In Jesse Zwick’s About Alex, in theaters today, a character played by Aubrey Plaza points out that she is in a situation that’s “like one of those eighties movies” about a group of once-close friends reuniting. It’s meant as a wink to the familiarity of the movie’s set-up, I guess, or commentary on current twentysomething self-consciousness, or both. But that bit of self-referentiality is really a drastic underselling. About Alex is almost exactly like one of those eighties movies about a group of once-close friends reuniting. Specifically, it’s almost exactly like The Big Chill, with one cosmetic alteration: instead of reuniting after one of them commits suicide, a group of college friends reunites after one of them attempts suicide, unsuccessfully. The suicidal friend even has the same first name as the corpse Kevin Costner played in Lawrence Kasdan’s 1983 film. Somehow, the film’s writer-director isn’t one of Kasdan’s filmmaker progeny—but he is the son of Kasdan’s contemporary Edward Zwick.
Mounting a millennial Big Chill is not a terrible idea. The Big Chill itself, recently released on Criterion Collection Blu-ray, has an irresistible hook, not unlike The Breakfast Club (released the following year, with a similarly endless afterlife). Also not unlike The Breakfast Club, the execution is far from flawless. In place of that John Hughes brand of sensitive conformity, Kasdan subs in some Baby Boomer solipsism about (among other things) how vastly superior the hits of the sixties and early seventies are to then-today’s (but really, always-today’s) claptrap: Jeff Goldblum’s journalist character confirms his sell-out status by offering that plenty of good music has come out since the early seventies, an observation met with a stony, pointed silence. But through that Boomer filter, The Big Chill has insight into how people grow apart, be it in tandem or at jutting angles. And those soundtrack oldies are actually well-used, as when Kasdan transitions from an organ version of “You Can’t Always Get What You Want” playing at Alex’s funeral into the Rolling Stones cut, played nearly in full during the transition from church to reception. Throughout the movie, Kasdan keeps his scenes short and snappy, cutting away without easy resolutions. Despite the additional three decades of self-awareness and distance from Boomer domination, The Big Chill is a far more interesting rumination on nostalgia and disappointment and life, man, than About Alex.

WHAT THE TASK REQUIRES> According to the film review, what happens to the group of college friends in About Alex that leads them to reunite, in contrast to the suicide in The Big Chill?

RECORDED INFORMATION>
Calculated properties

compound	case	theory	remark	result
single F-for-O substitution in an amorphous oxide with cation composition In:Ga:Zn = 1:1:4	E_F at the CBM, chemical potentials referenced to ½F2 and ½O2	HSE	a learned potential made the glass; not checked against measurements	SD of E_form over sites (charge state +1) 0.30 eV
chlorine interstitial (Cl_i) in a-In-Ga-Zn-O with In:Ga:Zn = 2:1:1	electron chemical potential at the CBM, ½Cl2 as the reservoir	DD-PBE0	a learned potential made the glass; not checked against measurements	SD of E_form over sites (charge state -1) 0.64 eV
N on O's site in amorphous In-Ga-Zn oxide (In:Ga:Zn = 1:2:1)	Fermi level at the conduction band minimum, against ½N2 and ½O2	DD-PBE0	a learned potential made the glass; not checked against measurements, and a related check on crystals missed	SD of E_form over sites (charge state +1) 0.57 eV; SD of E_form over sites (charge state -1) 0.32 eV
single Cl-for-O substitution in an amorphous oxide with cation composition In:Ga:Zn = 5:1:6	E_F at the CBM, chemical potentials referenced to ½Cl2 and ½O2	HSE06 (relaxed in HSE06)	a learned potential made the glass; not checked against measurements; some sites trap no further electrons	SD of E_form over sites (charge state +1) 0.37 eV
two H at a single O vacancy site in InGaZnO4 in the amorphous phase	E_F at the CBM, chemical potentials referenced to ½O2 and ½H2	HSE	a learned potential made the glass; not checked against measurements; some of its traps are shallow in r2SCAN, and may ionise in a larger cell	SD of E_form over sites (charge state 0) 0.46 eV
an O vacancy holding one H in amorphous In-Ga-Zn oxide (In:Ga:Zn = 3:1:1)	Fermi level at the conduction band minimum, against ½O2 and ½H2	r²SCAN	a learned potential made the glass; not checked against measurements; some of its traps are shallow in r2SCAN, and may ionise in a larger cell	SD of E_form over sites (charge state -1) 0.66 eV
an O vacancy holding one H in amorphous Ga-Zn oxide (Ga:Zn = 1:1)	Fermi level at the conduction band minimum, against ½O2 and ½H2	HISS	a learned potential made the glass; not checked against measurements; some of its traps are shallow in r2SCAN, and may ionise in a larger cell	SD of E_form over sites (charge state -1) 0.47 eV
Cl interstitial in amorphous In-Zn-O (In:Zn = 1:3)	electron chemical potential at the CBM, ½Cl2 as the reservoir	HSE	a learned potential made the glass; not checked against measurements	SD of E_form over sites (charge state -1) 0.21 eV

DFT results

Formula  Symmetry  Theory  Result
Ge3 Li1 Sb1 Te5  R3m, #160  r2SCAN  formation energy per atom -0.21 eV per atom
Ni2SiO4  Fd-3m  r2SCAN+U  total magnetic moment per atom 0.00 μB per atom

PROBLEM SOLUTION> One of them attempts suicide, unsuccessfully.